• [Problem requirements]: Please transcribe the data that follows, keeping every line exact.

• [Data excerpt]:
☆ ☆ ☆ ☆ ☆ ☆ ☆

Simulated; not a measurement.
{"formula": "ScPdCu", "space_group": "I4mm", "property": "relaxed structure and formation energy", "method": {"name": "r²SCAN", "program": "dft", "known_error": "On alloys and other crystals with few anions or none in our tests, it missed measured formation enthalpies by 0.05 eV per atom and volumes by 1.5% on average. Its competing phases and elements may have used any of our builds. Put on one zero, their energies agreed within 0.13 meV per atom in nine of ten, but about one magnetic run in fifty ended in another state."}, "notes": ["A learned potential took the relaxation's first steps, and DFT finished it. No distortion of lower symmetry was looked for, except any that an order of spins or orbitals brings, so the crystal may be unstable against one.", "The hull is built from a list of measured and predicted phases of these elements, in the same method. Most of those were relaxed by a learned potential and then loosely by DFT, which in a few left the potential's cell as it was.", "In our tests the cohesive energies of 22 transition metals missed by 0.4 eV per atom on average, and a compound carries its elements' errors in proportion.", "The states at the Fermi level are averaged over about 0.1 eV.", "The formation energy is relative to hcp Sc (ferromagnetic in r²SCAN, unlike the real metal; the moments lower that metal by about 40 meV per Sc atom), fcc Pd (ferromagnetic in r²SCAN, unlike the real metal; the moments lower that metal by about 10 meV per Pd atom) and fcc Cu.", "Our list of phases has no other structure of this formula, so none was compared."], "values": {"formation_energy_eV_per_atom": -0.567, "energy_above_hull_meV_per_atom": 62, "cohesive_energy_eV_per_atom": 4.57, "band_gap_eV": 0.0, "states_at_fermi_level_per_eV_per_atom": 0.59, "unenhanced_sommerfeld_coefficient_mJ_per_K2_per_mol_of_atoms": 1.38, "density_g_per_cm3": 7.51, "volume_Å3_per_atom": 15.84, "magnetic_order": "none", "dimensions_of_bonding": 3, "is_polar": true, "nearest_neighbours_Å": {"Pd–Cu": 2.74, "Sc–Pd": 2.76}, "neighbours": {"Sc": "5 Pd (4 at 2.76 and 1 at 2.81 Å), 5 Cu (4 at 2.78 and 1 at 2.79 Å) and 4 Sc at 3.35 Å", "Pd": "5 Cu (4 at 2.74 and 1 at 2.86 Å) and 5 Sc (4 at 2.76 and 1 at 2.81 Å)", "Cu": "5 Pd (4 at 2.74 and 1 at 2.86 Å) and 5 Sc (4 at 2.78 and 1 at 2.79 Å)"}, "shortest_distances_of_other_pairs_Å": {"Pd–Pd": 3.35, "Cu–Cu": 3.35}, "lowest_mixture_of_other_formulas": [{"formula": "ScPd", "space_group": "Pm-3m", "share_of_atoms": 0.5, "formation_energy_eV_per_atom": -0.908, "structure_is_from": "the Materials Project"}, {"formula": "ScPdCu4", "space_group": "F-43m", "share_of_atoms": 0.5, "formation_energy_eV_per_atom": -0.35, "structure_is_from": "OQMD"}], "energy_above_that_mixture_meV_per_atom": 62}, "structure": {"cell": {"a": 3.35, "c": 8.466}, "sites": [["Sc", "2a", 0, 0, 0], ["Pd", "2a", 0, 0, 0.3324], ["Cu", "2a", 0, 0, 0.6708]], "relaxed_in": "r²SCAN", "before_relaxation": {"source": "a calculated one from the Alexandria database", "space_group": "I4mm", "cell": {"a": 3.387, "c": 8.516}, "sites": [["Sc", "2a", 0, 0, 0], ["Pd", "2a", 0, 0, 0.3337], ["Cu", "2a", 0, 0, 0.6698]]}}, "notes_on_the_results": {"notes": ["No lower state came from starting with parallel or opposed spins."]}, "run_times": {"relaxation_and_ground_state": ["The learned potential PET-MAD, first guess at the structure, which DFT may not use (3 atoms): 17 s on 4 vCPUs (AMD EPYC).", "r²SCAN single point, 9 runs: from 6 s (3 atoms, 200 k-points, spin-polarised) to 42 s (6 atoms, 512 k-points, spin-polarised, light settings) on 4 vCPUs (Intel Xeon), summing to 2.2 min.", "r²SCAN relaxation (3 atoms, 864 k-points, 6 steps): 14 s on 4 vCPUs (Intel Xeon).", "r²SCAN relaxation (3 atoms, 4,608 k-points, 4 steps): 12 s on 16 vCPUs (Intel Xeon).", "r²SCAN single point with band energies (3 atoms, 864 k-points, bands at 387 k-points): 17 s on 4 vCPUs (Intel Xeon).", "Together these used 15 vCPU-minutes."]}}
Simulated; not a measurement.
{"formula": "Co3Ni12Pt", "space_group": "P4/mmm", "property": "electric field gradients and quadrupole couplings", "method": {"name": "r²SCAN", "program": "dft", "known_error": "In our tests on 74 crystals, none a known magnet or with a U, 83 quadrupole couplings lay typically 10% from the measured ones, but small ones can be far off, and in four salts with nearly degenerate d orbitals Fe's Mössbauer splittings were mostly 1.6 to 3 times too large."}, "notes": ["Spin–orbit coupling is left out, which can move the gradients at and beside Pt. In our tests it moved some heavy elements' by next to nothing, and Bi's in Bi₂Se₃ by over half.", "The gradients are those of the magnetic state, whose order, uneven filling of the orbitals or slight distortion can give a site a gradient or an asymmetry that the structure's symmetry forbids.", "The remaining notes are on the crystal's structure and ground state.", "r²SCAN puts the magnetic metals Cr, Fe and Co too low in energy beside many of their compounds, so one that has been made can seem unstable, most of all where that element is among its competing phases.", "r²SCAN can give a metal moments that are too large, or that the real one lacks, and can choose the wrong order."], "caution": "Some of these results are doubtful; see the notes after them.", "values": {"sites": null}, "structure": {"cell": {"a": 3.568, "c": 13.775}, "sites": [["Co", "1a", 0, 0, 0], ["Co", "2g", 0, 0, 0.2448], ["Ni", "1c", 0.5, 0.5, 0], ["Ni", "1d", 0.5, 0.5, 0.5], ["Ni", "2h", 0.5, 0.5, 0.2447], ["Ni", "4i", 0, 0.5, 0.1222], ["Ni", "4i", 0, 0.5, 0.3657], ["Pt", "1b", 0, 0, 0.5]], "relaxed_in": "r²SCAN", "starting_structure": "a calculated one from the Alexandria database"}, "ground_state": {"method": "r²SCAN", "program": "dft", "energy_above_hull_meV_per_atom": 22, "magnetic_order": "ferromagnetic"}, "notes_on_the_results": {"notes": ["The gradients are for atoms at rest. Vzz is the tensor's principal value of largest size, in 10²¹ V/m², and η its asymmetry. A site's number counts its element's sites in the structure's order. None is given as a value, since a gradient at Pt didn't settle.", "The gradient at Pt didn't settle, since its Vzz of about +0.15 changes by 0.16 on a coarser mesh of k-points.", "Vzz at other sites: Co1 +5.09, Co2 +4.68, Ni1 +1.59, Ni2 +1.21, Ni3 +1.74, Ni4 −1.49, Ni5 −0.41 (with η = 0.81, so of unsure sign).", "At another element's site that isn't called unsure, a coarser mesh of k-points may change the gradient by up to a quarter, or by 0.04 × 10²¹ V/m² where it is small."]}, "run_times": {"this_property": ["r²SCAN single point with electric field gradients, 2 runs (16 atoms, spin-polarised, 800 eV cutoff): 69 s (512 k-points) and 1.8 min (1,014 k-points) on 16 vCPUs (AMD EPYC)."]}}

☆ ☆ ☆ ☆ ☆ ☆ ☆

• [Result below]:
Simulated; not a measurement.
{"formula": "ScPdCu", "space_group": "I4mm", "property": "relaxed structure and formation energy", "method": {"name": "r²SCAN", "program": "dft", "known_error": "On alloys and other crystals with few anions or none in our tests, it missed measured formation enthalpies by 0.05 eV per atom and volumes by 1.5% on average. Its competing phases and elements may have used any of our builds. Put on one zero, their energies agreed within 0.13 meV per atom in nine of ten, but about one magnetic run in fifty ended in another state."}, "notes": ["A learned potential took the relaxation's first steps, and DFT finished it. No distortion of lower symmetry was looked for, except any that an order of spins or orbitals brings, so the crystal may be unstable against one.", "The hull is built from a list of measured and predicted phases of these elements, in the same method. Most of those were relaxed by a learned potential and then loosely by DFT, which in a few left the potential's cell as it was.", "In our tests the cohesive energies of 22 transition metals missed by 0.4 eV per atom on average, and a compound carries its elements' errors in proportion.", "The states at the Fermi level are averaged over about 0.1 eV.", "The formation energy is relative to hcp Sc (ferromagnetic in r²SCAN, unlike the real metal; the moments lower that metal by about 40 meV per Sc atom), fcc Pd (ferromagnetic in r²SCAN, unlike the real metal; the moments lower that metal by about 10 meV per Pd atom) and fcc Cu.", "Our list of phases has no other structure of this formula, so none was compared."], "values": {"formation_energy_eV_per_atom": -0.567, "energy_above_hull_meV_per_atom": 62, "cohesive_energy_eV_per_atom": 4.57, "band_gap_eV": 0.0, "states_at_fermi_level_per_eV_per_atom": 0.59, "unenhanced_sommerfeld_coefficient_mJ_per_K2_per_mol_of_atoms": 1.38, "density_g_per_cm3": 7.51, "volume_Å3_per_atom": 15.84, "magnetic_order": "none", "dimensions_of_bonding": 3, "is_polar": true, "nearest_neighbours_Å": {"Pd–Cu": 2.74, "Sc–Pd": 2.76}, "neighbours": {"Sc": "5 Pd (4 at 2.76 and 1 at 2.81 Å), 5 Cu (4 at 2.78 and 1 at 2.79 Å) and 4 Sc at 3.35 Å", "Pd": "5 Cu (4 at 2.74 and 1 at 2.86 Å) and 5 Sc (4 at 2.76 and 1 at 2.81 Å)", "Cu": "5 Pd (4 at 2.74 and 1 at 2.86 Å) and 5 Sc (4 at 2.78 and 1 at 2.79 Å)"}, "shortest_distances_of_other_pairs_Å": {"Pd–Pd": 3.35, "Cu–Cu": 3.35}, "lowest_mixture_of_other_formulas": [{"formula": "ScPd", "space_group": "Pm-3m", "share_of_atoms": 0.5, "formation_energy_eV_per_atom": -0.908, "structure_is_from": "the Materials Project"}, {"formula": "ScPdCu4", "space_group": "F-43m", "share_of_atoms": 0.5, "formation_energy_eV_per_atom": -0.35, "structure_is_from": "OQMD"}], "energy_above_that_mixture_meV_per_atom": 62}, "structure": {"cell": {"a": 3.35, "c": 8.466}, "sites": [["Sc", "2a", 0, 0, 0], ["Pd", "2a", 0, 0, 0.3324], ["Cu", "2a", 0, 0, 0.6708]], "relaxed_in": "r²SCAN", "before_relaxation": {"source": "a calculated one from the Alexandria database", "space_group": "I4mm", "cell": {"a": 3.387, "c": 8.516}, "sites": [["Sc", "2a", 0, 0, 0], ["Pd", "2a", 0, 0, 0.3337], ["Cu", "2a", 0, 0, 0.6698]]}}, "notes_on_the_results": {"notes": ["No lower state came from starting with parallel or opposed spins."]}, "run_times": {"relaxation_and_ground_state": ["The learned potential PET-MAD, first guess at the structure, which DFT may not use (3 atoms): 17 s on 4 vCPUs (AMD EPYC).", "r²SCAN single point, 9 runs: from 6 s (3 atoms, 200 k-points, spin-polarised) to 42 s (6 atoms, 512 k-points, spin-polarised, light settings) on 4 vCPUs (Intel Xeon), summing to 2.2 min.", "r²SCAN relaxation (3 atoms, 864 k-points, 6 steps): 14 s on 4 vCPUs (Intel Xeon).", "r²SCAN relaxation (3 atoms, 4,608 k-points, 4 steps): 12 s on 16 vCPUs (Intel Xeon).", "r²SCAN single point with band energies (3 atoms, 864 k-points, bands at 387 k-points): 17 s on 4 vCPUs (Intel Xeon).", "Together these used 15 vCPU-minutes."]}}
Simulated; not a measurement.
{"formula": "Co3Ni12Pt", "space_group": "P4/mmm", "property": "electric field gradients and quadrupole couplings", "method": {"name": "r²SCAN", "program": "dft", "known_error": "In our tests on 74 crystals, none a known magnet or with a U, 83 quadrupole couplings lay typically 10% from the measured ones, but small ones can be far off, and in four salts with nearly degenerate d orbitals Fe's Mössbauer splittings were mostly 1.6 to 3 times too large."}, "notes": ["Spin–orbit coupling is left out, which can move the gradients at and beside Pt. In our tests it moved some heavy elements' by next to nothing, and Bi's in Bi₂Se₃ by over half.", "The gradients are those of the magnetic state, whose order, uneven filling of the orbitals or slight distortion can give a site a gradient or an asymmetry that the structure's symmetry forbids.", "The remaining notes are on the crystal's structure and ground state.", "r²SCAN puts the magnetic metals Cr, Fe and Co too low in energy beside many of their compounds, so one that has been made can seem unstable, most of all where that element is among its competing phases.", "r²SCAN can give a metal moments that are too large, or that the real one lacks, and can choose the wrong order."], "caution": "Some of these results are doubtful; see the notes after them.", "values": {"sites": null}, "structure": {"cell": {"a": 3.568, "c": 13.775}, "sites": [["Co", "1a", 0, 0, 0], ["Co", "2g", 0, 0, 0.2448], ["Ni", "1c", 0.5, 0.5, 0], ["Ni", "1d", 0.5, 0.5, 0.5], ["Ni", "2h", 0.5, 0.5, 0.2447], ["Ni", "4i", 0, 0.5, 0.1222], ["Ni", "4i", 0, 0.5, 0.3657], ["Pt", "1b", 0, 0, 0.5]], "relaxed_in": "r²SCAN", "starting_structure": "a calculated one from the Alexandria database"}, "ground_state": {"method": "r²SCAN", "program": "dft", "energy_above_hull_meV_per_atom": 22, "magnetic_order": "ferromagnetic"}, "notes_on_the_results": {"notes": ["The gradients are for atoms at rest. Vzz is the tensor's principal value of largest size, in 10²¹ V/m², and η its asymmetry. A site's number counts its element's sites in the structure's order. None is given as a value, since a gradient at Pt didn't settle.", "The gradient at Pt didn't settle, since its Vzz of about +0.15 changes by 0.16 on a coarser mesh of k-points.", "Vzz at other sites: Co1 +5.09, Co2 +4.68, Ni1 +1.59, Ni2 +1.21, Ni3 +1.74, Ni4 −1.49, Ni5 −0.41 (with η = 0.81, so of unsure sign).", "At another element's site that isn't called unsure, a coarser mesh of k-points may change the gradient by up to a quarter, or by 0.04 × 10²¹ V/m² where it is small."]}, "run_times": {"this_property": ["r²SCAN single point with electric field gradients, 2 runs (16 atoms, spin-polarised, 800 eV cutoff): 69 s (512 k-points) and 1.8 min (1,014 k-points) on 16 vCPUs (AMD EPYC)."]}}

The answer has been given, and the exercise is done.